SELECTED PASSAGE section start

When your content doesn’t land, it’s often not because of the topic. It’s the structure.
Structure determines how a piece of writing unfolds—what gets revealed first, how tension builds, and where the insight lands. It turns scattered ideas into form. A strong content framework makes your writing tighter, more focused, and easier to follow—without your target audience needing to reread to keep up.
If you work in content marketing, UX, or digital strategy, the right structure supports your ideas and business objectives, drives audience engagement, and creates space for valuable insights to land where they’ll stick.
This article outlines eight frameworks used by journalists, strategists, UX writers, and essayists. Each one addresses a different kind of structural problem and solves a different type of structural challenge—whether you're drafting blog posts, shaping social media content, or building out a full content marketing strategy.
Let’s get started!
TL;DR
- Inverted Pyramid: Start with the outcome. Deliver value immediately, then zoom out.
- The Tramezzino Approach: Say what’s inside up front
- Narrative Design: Structure content like a story
- Thesis–Antithesis–Synthesis: Present an idea, challenge it, then resolve the tension
- The Loop & Callback: Begin with a hook. End by returning to it.
- The Pyramid of Curiosity: Tease, reveal, deliver
- The Constellation Method: Map stand-alone insights around a central theme
- The Breadcrumb Structure: Every section pulls the reader forward
1. Inverted Pyramid
- Origin: 19th-century journalism
- Core idea: Start with the most important info, then taper off into supporting detail
- Best for: News, SEO, announcements

The inverted pyramid was built for urgency. In the telegraph era, journalists had to front-load essential facts in case transmission was cut off. The result: a structure that opens with the outcome, not the setup.
It’s a structure that prioritizes clarity under pressure. First, the core fact. Second, the supporting facts. Then, everything else.
It still works—especially in environments where readers scan more than they read. The structure forces prioritization. It demands the writer to decide what matters most and put it at the top.
It’s a smart fix when a piece starts slow, hides its value under several paragraphs of setup, or loses the reader before they understand the desired outcome. If your content creation relies on clarity under pressure, start here.

SELECTED PASSAGE section end

• **CHECK YOUR UNDERSTANDING**
**1.** List the names of all eight frameworks given under "TL;DR" in the article on content structure.
**2.** Answer these from the article on content structure.
(a) Which four groups does it say use the frameworks it outlines?
(b) What origin is given for the Inverted Pyramid?
(c) Why did journalists in the telegraph era have to front-load essential facts?

DATA PROVIDED section start

First-principles data

BaSn2O3 (C2/c)
functional: r²SCAN
remark: without LO-TO splitting
maximum zone-center phonon frequency (no LO-TO splitting): 635 cm^-1

GaAuV4C2 (#187)
functional: PBEsol + SOC
phonon energy at which the cumulative resistivity at 77 K reaches 50% of its total: 15 meV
Calculated properties

| compound | space group | system | theory | remark | result | experiment |
|---|---|---|---|---|---|---|
| B4As3S4 | P312 | - | r2SCAN+rVV10 | - | volume 17.9 Å³/atom | - |
| RbK3Cu12Se8 | P-3m1 | - | r2SCAN meta-GGA | - | magnetic moment 0.00 μB/atom | - |
| Ga24NbB7N32 | P1 | - | HSE06 hybrid DFT | - | volume 10.5 Å³/atom | - |
| Li8ThO6 | R-3 | - | HSE06 hybrid DFT | - | computed least direct gap 6.34 eV | - |
| LiBa24N8F23 | Cm | - | r2SCANh | - | volume 23.2 Å³/atom | - |
| Li7BiTe2 | I4/mmm | - | r2SCANh | - | computed band gap 1.67 eV | - |
| Mg3MnO4 | I4/mmm | - | r2SCAN+U | - | shear modulus 111 GPa; Young's modulus 271 GPa | - |
| Ti3Pd2AuBN2 | P2/m | - | r2SCAN meta-GGA | - | magnetic moment 0.00 μB/atom | - |
| K2PdC2 | P-3m1 | - | HSE06 hybrid DFT | - | computed band gap 2.27 eV | optical gap 2.55 eV (at the absorption edge's inflection point, at an unstated temperature, by diffuse reflectance, on a powder) |
| K3Mo4O12 | C2/m | - | r2SCAN+U | - | largest atomic moment 1.67 μB; magnetisation 0.00 T; lead of parallel spins over the best other order -5 meV per magnetic atom | - |
| PbBi6O8(SO4)3 | P-1 | - | r2SCAN meta-GGA | - | shear modulus 37 GPa; Young's modulus 100 GPa | - |
| Y7H2O7F5 | R3 | - | r2SCAN+U, at the ground state's structure | - | estimated depth of Ce³⁺'s 5d level below the conduction band 1.17 eV | - |
| Pt15Zn13Al4 | P4mm | slab: large | RPBE | −0.83 eV and +0.44 eV on other faces | adsorption energy of O by RPBE -1.01 eV | - |
| Ti3Ta18Nb3Hg5Cd | Cmm2 | - | r2SCAN meta-GGA | - | volume 18.5 Å³/atom | - |
| Ti4WO11 | P21/m | - | r2SCAN meta-GGA | - | electronic permittivity by r2SCAN 5.73 | - |
| Zn2Be3Si5N10 | I-4 | (121) surface plane | r2SCAN meta-GGA | may be polar | surface energy 2.99 J/m2 | - |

First-principles data

Al3 Bi1 O6 (Pm) | SevenNet-l3i5 (machine-learned potential) | minimum optical phonon frequency ω_min at the Γ point (imaginary modes negative) 41.49 1/cm
Cs2InAgCl6 double perovskite (Fm-3m), on the lattice of Cs2GdAgCl6 | DFT (PBEsol) | average nearest-neighbor distance 2.819 Å | mean distance d_avg of the 6 nearest atoms from the In site 2.563 Å
CdZn4S5 (R3m) | DFT (PBEsol) | calculated minimum direct band gap 1.536 eV; vs measured: CdZn4S5 (alloy, F-43m): band gap 3.25 eV (film, 190 nm, optical absorption)
MnSiS3, sheet, on the lattice of ZnSiS3 | DFT-LDA (remark: doubtful) | work function 4.76 eV
Ba3 O9 Sn1 Ti2 (P4/mmm), +1.6% biaxial strain parallel to (100) | DFT (PBE) | elastic strain energy 5.784 meV atom⁻¹ | mean in-plane stress (negative in compression) 4.399 GPa
ZrMoGeSi3 (Amm2), on the lattice of WMoGeSi3 | DFT (PBEsol) | electronic density of states near the Fermi level (within about 0.2 eV) 0.369 states/eV per atom
P1 Pd1 Te1 (Cm), +1% uniaxial deformation along [100] | DFT-LDA | distance from Te to its farthest first-shell neighbor 2.772 Å | strain averaged over the two transverse directions -0.397 %
K2 O6 Sb1 Ta1 (P4/mmm) | PET-MAD-S 1.6 (machine-learned potential) | B0 177 GPa
Ni1 Pt1 Si2 (Pmc21), (010) plane strained biaxially by +2%, remaining dimensions unchanged | DFT-LDA | electronic density of states near the Fermi level (within about 0.2 eV) 0.242 states/eV per atom | elastic strain energy 13.79 meV atom⁻¹ | mean in-plane stress (negative in compression) 8.122 GPa
1T-titanium disulphide (P-3m1), (0001) plane strained biaxially by +2%, remaining dimensions unchanged | rev-vdW-DF2 | elastic strain energy 6.424 meV atom⁻¹ | mean in-plane stress (negative in compression) 2.955 GPa
Li3 Mn1 Ni2 O6 (C2/m) | DFT (r2SCAN) | net magnetic moment μ 0.50 μB/atom
Sn4S7Se (P3m1), +4.5% uniaxial strain along [0001] | PBE+D3(BJ) | mh* (harmonic average over directions) 0.500 m_0 | elastic strain energy 3.222 meV atom⁻¹ | σ (uniaxial, tension positive) 0.966 GPa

DATA PROVIDED section end

• **RESPONSES FOR EACH TASK**
**1.**
- Inverted Pyramid
- The Tramezzino Approach
- Narrative Design
- Thesis–Antithesis–Synthesis
- The Loop & Callback
- The Pyramid of Curiosity
- The Constellation Method
- The Breadcrumb Structure

**2.**
(a) Journalists, strategists, UX writers, and essayists.
(b) 19th-century journalism.
(c) In case transmission was cut off.